Double duty

What's up with Tortoise's alter ego?

Back in 1994, during the post-grunge doldrums, Chicago threw a whopper of a musical curveball: Tortoise. Initially an ensemble of bass (Doug McCombs) and percussion (Dan Bitney, John Herndon), sprinkled with occasional keyboards (John McEntire), Tortoise defied the calisthenics of electronica while steering through ambient and dub, picking up only the bare rhythmic essentials.


Tortoise, Isotope 217

Crocodile, Tuesday, June 8


With its molasses syncopations and odd electronic washes, Tortoise was the critical rage, picking up steam with Millions Now Living Will Never Die, the follow-up to their eponymous debut. The band helped make Chicago’s Thrill Jockey Records a guiding force for late ’90s indie rock.

For its third full-length, TNT, Tortoise took a full year in the studio, and guitarist Jeff Parker became the newest full-time member.

Parker has a keen eye for musical freedom, as he is Tortoise’s closest link to Chicago’s thriving and creative underground jazz community. He’s a member of the storied Association for the Advancement of Creative Musicians, a Chicago collective founded in the mid-1960s and from which came Anthony Braxton, the Art Ensemble of Chicago, and others. Parker also plays alongside cornetist Rob Mazurek in Isotope 217, Tortoise’s opening act on the current tour. His other projects include Ernest Dawkins’ New Horizons Ensemble and Mazurek’s lauded Chicago Underground Orchestra.

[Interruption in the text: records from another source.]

{"compound": "amorphous Al oxynitride with 37% N", "method": "ML-r²SCAN+rVV10", "remark": "a learned potential made the glass", "formation energy E_f [eV/atom]": -2.5}
{"compound": "monoclinic F8Ga3Tl", "space_group": "P2/m", "method": "ML-HSE06", "estimated energy band gap [eV]": 5.0}
{"compound": "Sb4Te3S3", "space_group": "R3m", "method": "ML-optB86b-vdW", "estimated energy band gap [eV]": 0.2}
{"compound": "cubic Ac3CSn", "space_group": "Pm-3m", "system": "(100) facet", "method": "ML-r2SCAN", "surface formation energy [J m⁻²]": 0.6}
{"compound": "amorphous SiO2/HfO2 with an oxide layer of 50% Ge and 50% Sr", "method": "ML-r2SCAN", "remark": "a learned potential made the glass; this method failed a lab check; the HfO2 is largely crystalline", "ΔVth [V]": -0.63}
{"compound": "trigonal In9V4Zn2", "space_group": "P-3c1", "method": "ML-r²SCAN+rVV10", "K0 [GPa]": 78}
{"compound": "In0.125Al0.6875Ga0.1875As/MgS interface on GaAs(110)", "method": "ML-HSE06+SOC", "remark": "this method failed a lab check", "ΔEc (MgS relative to In0.125Al0.6875Ga0.1875As) [eV]": 0.2}
{"compound": "PbTa/a-SiO2 stack", "method": "ML-r2SCAN", "remark": "a learned potential made the glass; this method failed a lab check", "EWF [eV]": 4.1}
{"compound": "rhombohedral Fe6O12U", "space_group": "R-3", "method": "ML-HSE06", "electronic part of the relative permittivity (εel)": 5.7}
{"compound": "orthorhombic Al4Mg4Sr3", "space_group": "Immm", "method": "ML-r2SCAN", "plasma frequency [eV]": 3.5}
{"compound": "Rb2Mn2C12O12·2H2O", "space_group": "P21/c", "method": "ML-HSE06", "estimated energy band gap [eV]": 3.5}
{"compound": "Nb0.63Al0.29Ti0.08O2.17 glass", "method": "ML-r²SCAN+rVV10", "remark": "a learned potential made the glass", "density [g/cc]": 4.1}
{"compound": "tetragonal Cd8Ge4P16Sn3Zr", "space_group": "I-4", "system": "(100) facet, from the bulk band edges", "method": "ML-HSE06", "ionization energy [eV]": 5.6}
{"compound": "AlP/In0.125Al0.875As0.25P0.75 on Al0.375Ga0.625P(001)", "method": "ML-HSE06+SOC", "remark": "this method failed a lab check", "ΔEc (In0.125Al0.875As0.25P0.75 relative to AlP) [eV]": 0.1}
{"compound": "silicon boron yttrium oxynitride glass (B/(Si+B+Y) = 0.22, Y/(Si+B+Y) = 0.2, N/(N+O) = 0.48)", "method": "ML-r2SCAN", "remark": "a learned potential made the glass", "low-frequency dielectric constant": 9}
{"compound": "RuAl(110) on a LaGaO3(010) (orthorhombic perovskite type) substrate", "method": "ML-r²SCAN+rVV10", "remark": "this method failed a lab check", "ideal work of separation [J m⁻²]": 2.4}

Parker brings to Tortoise a moorage outside the rhythmic underpinning that’s made the band famous. His starkly struck chords are a second centerpiece, stippling the low-end with trebly guitar and making the band’s music stupendously conversational.

Tortoise hasn’t sold its dense, polyrhythmic farm, though; TNT presents the same laconic grooves as the band’s earlier recordings. And not surprisingly for a group that is infamously studio-centric, the record is full of knob-twisting and sound manipulation. Though the members of Tortoise often improvise when playing live, they share a fascination with remixing that belies their music’s loose-limbed, jam-like sense.

When Bitney and Herndon appear as the drummerly core of Isotope 217, they ease away from the laid-back sound. That’s not to imply that Isotope 217 is energy music. But the sextet is far more driven by horns, Mazurek’s cornet, and Sara P. Smith’s trombone than it is by a committee of percussionists. The sextet’s debut, The Unstable Molecule (Thrill Jockey/New Beyond), contains spidery strands of Tortoise’s sound environments, but with far more brisk melodies. Isotope 217 takes the stratified depths of Tortoise and piles a front-end brightness from the horns, making the group a grooving, funked-up trip, well worth catching before Bitney, Herndon, and Parker head off to their other band.